The United States is much better off without Michael Flynn serving as national security adviser. But no one should be cheering the way he was brought down.
The whole episode is evidence of the precipitous and ongoing collapse of America’s democratic institutions — not a sign of their resiliency. Flynn’s ouster was a soft coup (or political assassination) engineered by anonymous intelligence community bureaucrats. The results might be salutary, but this isn’t the way a liberal democracy is supposed to function.
Normally intercepts of U.S. officials and citizens are some of the most tightly held government secrets. This is for good reason. Selectively disclosing details of private conversations monitored by the FBI or NSA gives the permanent state the power to destroy reputations from the cloak of anonymity. This is what police states do.
The GOP Congress is not going to be able to ignore an escalating war within the Executive branch. Nor can they discount the possibility of characters like Flynn engaging in their own freelance retaliatory schemes.
And, you know, there’s also our system of constitutional government, that old thing, which gives Congress the responsibility for dealing with corruption and other lawbreaking by the Executive.
This is very much the kind of thing I’ve been worrying about. The danger posed by Donald Trump and Steve Bannon not that they’re wicked fascist masterminds who always think ten steps ahead, but that they have no interest in democratic governance and outright despise classic liberal values. When people like this are put in power, they create conditions that reinforce their worldview–chaos, controversy, scheming and deceit, ruthless struggles for power, and a fascination with the politics of personal drama: who’s getting whipped, who’s the king’s favorite, who’s the traitor or enemy du jour. As Millman put it in an earlier column:
Radicals in power are another story. Because they see crisis where non-radicals see only problems, the first thing a radical in power needs to do is align the general perception with his or her own. And the best way to do that is to precipitate a crisis. In terms of normal perception, that means doing one’s job badly, even catastrophically badly.
In this manner, the atmosphere of crisis makes it impossible to hold a regime accountable, because disaster is assumed to be inevitable and therefore cannot be blamed on the regime. Instead, the regime may take credit for the fact that it was prescient enough to see the disaster coming, and for having thought through its implications in advance. Indeed, it may even wind up taking credit for the disaster itself, as being a necessary precursor to something better. Chaos becomes a prerequisite for order. Failure becomes a prerequisite for success. War becomes a prerequisite for peace.

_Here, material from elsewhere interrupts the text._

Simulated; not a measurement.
{"formula": "PdPt14Sn", "space_group": "Amm2", "property": "orbital make-up of the electronic states", "method": {"name": "r²SCAN, with Löwdin's projections of the states", "program": "our DFT code", "known_error": "In our tests on 61 crystals, our DFT code and VASP agreed within 0.05 eV on a centre and 1 point on a share nine times in ten, but another choice of orbitals often changes a share by 10 to 60% of itself, and typically moves a centre by 0.1 eV, or by 0.3 for an early metal's d and 0.7 for a metal's p."}, "notes": ["Our DFT code projects the states on free atoms' orbitals, made orthogonal by Löwdin's method, and our own script averages over energy, so counts and shares are approximate.", "A shell's centre is the mean energy of the middle 80% of its filled states, over all its element's atoms, and its marks are the means around their 10% and 90% points. Its count includes its share of the bonds, so a formally empty shell has one too.", "Energies are from the Fermi level, and states are counted down to −12 eV, or −17 for Sn 5s and Sn 5p. A shell may have gaps between its marks, so its centre is a mean and needn't be a level. Weight in a distant band can pull a mark far out, and the centre too.", "Densities of states are of both spins, and are converged to about 5%, except beside narrow peaks and in dips. Those at the Fermi level are averaged over about 0.1 eV, so beside a steep edge they take in its tail.", "The rest of the states lies in shells that aren't named, such as most elements' outer s, or in no orbital, as between the atoms. Most metals' empty p shells aren't projected on, so their neighbours' counts and shares take in part of that weight.", "These states are calculated without spin–orbit coupling, which would split Pt 5d and Sn 5p."], "caution": "The crystal's structure or ground state is in some doubt; see the notes after the results.", "structure": {"cell": {"a": 9.316, "b": 5.535, "c": 9.64}, "sites": [["Pd", "2a", 0, 0, 0], ["Pt", "2b", 0.5, 0, 0.1702], ["Pt", "2b", 0.5, 0, 0.6699], ["Pt", "4c", 0.2491, 0, 0.3345], ["Pt", "4c", 0.25, 0, 0.835], ["Pt", "4d", 0, 0.2492, 0.7505], ["Pt", "4e", 0.5, 0.2501, 0.42], ["Pt", "8f", 0.2496, 0.2494, 0.0851], ["Sn", "2a", 0, 0, 0.5012]], "relaxed_in": "r²SCAN", "starting_structure": "a calculated one from the Alexandria database"}, "values": {"filled_shells": {"Pd 4d": {"electrons_per_atom": 9.3, "centre_eV": -2.95, "lower_mark_eV": -5.5, "upper_mark_eV": -0.7}, "Pt 5d": {"electrons_per_atom": 9.0, "centre_eV": -3.3, "lower_mark_eV": -6.0, "upper_mark_eV": -0.6}, "Sn 5s": {"electrons_per_atom": 1.3, "centre_eV": -8.74, "lower_mark_eV": -10.6, "upper_mark_eV": -1.9}, "Sn 5p": {"electrons_per_atom": 2.6, "centre_eV": -5.22, "lower_mark_eV": -7.6, "upper_mark_eV": -1.9}}, "states_at_the_fermi_level_per_eV_per_atom": 1.51, "mean_states_per_eV_per_atom_in_ranges_from_the_fermi_level": {"−1.5 to 0 eV": 1.3, "−0.3 to 0 eV": 1.57, "0 to 0.3 eV": 1.17, "0 to 1.5 eV": 0.51}, "shares_at_the_fermi_level_percent": {"Pt 5d": 90, "Pd 4d": 5, "Sn 5p": 1, "the rest": 4}, "states_at_the_fermi_level_per_eV_per_atom_of_its_element": {"Pd 4d": 1.21, "Pt 5d": 1.55, "Sn 5s": 0.099, "Sn 5p": 0.15}}, "ground_state": {"method": "r²SCAN", "program": "our DFT code", "energy_above_hull_meV_per_atom": 41, "magnetic_order": "none"}, "notes_on_the_results": {"notes": ["Within 1.5 eV of the Fermi level the density of states, per eV and atom and averaged over about 0.1 eV, is highest (1.63) at −0.30 eV. Within 1.5 eV of the Fermi level it is lowest (0.29) at the upper end of that range.", "The remaining notes are on the crystal's structure and ground state.", "Started from a learned potential's guess instead, DFT relaxes the crystal into another form, with space group Cmmm and 15.70 Å³ per atom, which is 18 meV per atom lower, and which the energy above the hull doesn't count."]}, "run_times": {"this_property": ["Our DFT code, r²SCAN single point with density of states (16 atoms, 256 k-points, 1,372-point k-mesh for the density of states): 2.6 min on 16 vCPUs (Intel Xeon)."]}}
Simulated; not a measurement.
{"formula": "CuGa3As2Te2", "space_group": "P-4m2", "property": "point defect", "of": {"defect": "Ga vacancy", "site": ["Ga", "1d", 0, 0, 0.5]}, "method": {"name": "HSE06 supercell at one k-point, with the atoms held where r²SCAN+rVV10 left them after a search in PBEsol, and corrected for its size", "program": "VASP 6.6.1, with our DFT code for the band gap and the permittivities, and pydefect 0.10.1 for the correction", "known_error": "This sort of defect wasn't checked systematically, but donors' levels deeper than 0.1 eV were 0.3 eV from measured ones on average, and anion vacancies' 0.5 eV."}, "notes": ["Charges from +1 to −3 were calculated, in a supercell of 64 atoms whose images lie 11.6 Å apart. There, at one mean-value k-point, away from Γ, VASP relaxed ten defect structures with PBEsol, and then, with r²SCAN+rVV10, the best at each charge that the defect held. A relaxation stops, often at its first step in the second functional, once it is predicted to gain under 4 meV more in the first or 8 meV in the second, and that gain is counted. One that runs out of steps may have up to 50 meV left. The size correction (after Kumagai and Oba) uses a static permittivity of 12.3 to 12.5 by axis, from our DFT code's perturbation theory with r²SCAN. That functional gives this crystal a direct gap of only 0.42 eV, so the permittivity is a rough one, from a coarse k-mesh that avoids the points of high symmetry. Of two sites it is on the one that is lowest at a charge of −3, by 0.03 eV in PBEsol. Its other charges were started only there, and on another site its levels may differ.", "At a charge of −1 or above, the vacancy's holes can bond the anions around it in many ways. So further starting structures brought those anions together, or moved one towards the empty site. The most promising new structures, if any, were also relaxed in r²SCAN+rVV10, and count where it finds them clearly lower. A still lower one isn't ruled out.", "The remaining notes are on the crystal's structure and ground state.", "r²SCAN+rVV10 puts Cu's and Ag's filled d levels too high, so such a compound's gap is typically 0.6 to 1.1 eV too narrow, and can close.", "With spin–orbit coupling a gap in r²SCAN+rVV10 is usually too narrow, so it needn't be nearer the real one than the gap without."], "caution": "Some of these results are doubtful; see the notes after them.", "values": {"host_band_gap_eV": 0.93}, "structure": {"cell": {"a": 4.098, "c": 11.733}, "sites": [["Cu", "1a", 0, 0, 0], ["Ga", "1d", 0, 0, 0.5], ["Ga", "2f", 0.5, 0.5, 0.2653], ["As", "2g", 0, 0.5, 0.3822], ["Te", "2g", 0, 0.5, 0.8742]], "relaxed_in": "r²SCAN+rVV10", "starting_structure": "a calculated one, made by putting other elements into a structure from the Materials Project or the Crystallography Open Database and relaxing it with the learned potential PET-OMat"}, "ground_state": {"method": "r²SCAN+rVV10", "program": "our DFT code", "energy_above_hull_meV_per_atom": 16, "magnetic_order": "none"}, "notes_on_the_results": {"notes": ["VASP then ran HSE06 on two of the defect's structures and on the perfect cell, with the atoms held. Those are the states that were stable in r²SCAN or might become so, and the hybrid hasn't tested any other charge. The valence-band top is the perfect cell's highest level, moved by r²SCAN's step from its k-point to the true top, and the gap of 0.9 eV is HSE06's by our DFT code. These values leave out spin–orbit coupling, which narrows the ground state's gap by 0.12 eV.", "As the Fermi level rises through the gap, the defect's charge seems to go from 0 to −1, then −2, then −3. (0/−1) isn't settled: at a charge of 0, a further hole may well be held like the one before it, but this method can't show by how much. (−1/−2) isn't settled: at a charge of −1, a further hole may well be held like the one before it, but this method can't show by how much. (−2/−3) isn't settled: at a charge of −2, no state was found that holds its hole, but with a calculated band mass of 0.4 free-electron masses that would be bound too tightly for a hydrogen-like model. It isn't known whether the defect can turn positive.", "Counting from the valence-band top, the study from r²SCAN+rVV10's energies, in the same gap, has (0/−1) not settled; (−1/−2) not settled; (−2/−3) not settled. Not all of that study's levels are settled.", "At a charge of −3, its 4 nearest As (at first 2.47 Å away) move about 0.25 Å inwards.", "In HSE06 some of the charge is in a band at a charge of −2, so that state is left out.", "These further numbers aren't settled. A state at a charge of −2 isn't counted, since some of the charge is in a band. If it is counted, then by HSE06's own states, at −2 and −3, (−2/−3) lies 0.41 eV above the valence-band top. The energy of so spread a hole depends on the cell. At its one k-point, the perfect crystal's highest filled level lies 0.13 eV below the valence-band top, and the hole gains up to 0.08 eV by exchange with itself.", "The study in r²SCAN has these doubts, which the hybrid hasn't tested. With the Fermi level at the conduction-band bottom, Cu on Ga's site and a distant vacancy of Cu together cost 1.3 eV less, so there this vacancy may turn into such a pair."]}, "run_times": {"this_property": ["Our DFT code, r²SCAN single point, 2 runs (8 atoms): 11 s (50 k-points) and 14 s (196 k-points) on 4 vCPUs (AMD EPYC).", "Our DFT code, r²SCAN single point with band energies, 3 runs (8 atoms): from 11 s (147 k-points, bands at 4 k-points) to 30 s (128 k-points, bands at 85 k-points) on 4 vCPUs (AMD EPYC), summing to 54 s.", "Our DFT code, HSE06 single point with band energies (8 atoms, 147 k-points, bands at 3 k-points): 2.0 min on 16 vCPUs (AMD EPYC).", "Our DFT code, HSE06 single point (8 atoms, 147 k-points): 60 s on 16 vCPUs (AMD EPYC).", "Our DFT code, r²SCAN DFPT permittivity and Born charges with their ground state (8 atoms, 50 k-points): 6.3 min on 4 vCPUs (AMD EPYC).", "Our DFT code, r²SCAN DFPT Γ-point phonons with their ground state (8 atoms, 50 k-points): 22 min on 4 vCPUs (AMD EPYC).", "pydefect, finite-size charge corrections, 13 runs: 2 to 3 s each on 4 vCPUs (AMD EPYC), summing to 29 s.", "Its runs, timed or not, include those on the perfect crystal, and the semilocal search for the defect's structures."]}}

You can call that fascism if you want. I think the label’s an awkward fit. The more important point is that we Americans have been raised on a cartoon vision of autocratic rule: the invincible totalitarian state, penetrating into all facets of life, exercising punitive control over each thought and deed. The arch-Tory tyrants of V for Vendetta, the robo-regulators of the Matrix, the jackbooted, gray-tunicked imperators of a thousand lesser entertainments. And of course the ur-police state of 1984.
We associate these fears with the Nazi regime, the iconic dark sister of Western civilization. The Nazis are like us, but on Think-Like-an-Evil-Person day: industrialized, technocratic, media-obsessed, militaristic, superstitious about the glories of science, ambivalent toward the finer things of high European culture. But they turn every one of our values upside down. They’re the perfect villains for American bravado: a fiendishly entrancing dark side to our triumphal light side. Like orcs, like rabid dogs, they have to be put down: by the sword, by the gun, by the fist if necessary.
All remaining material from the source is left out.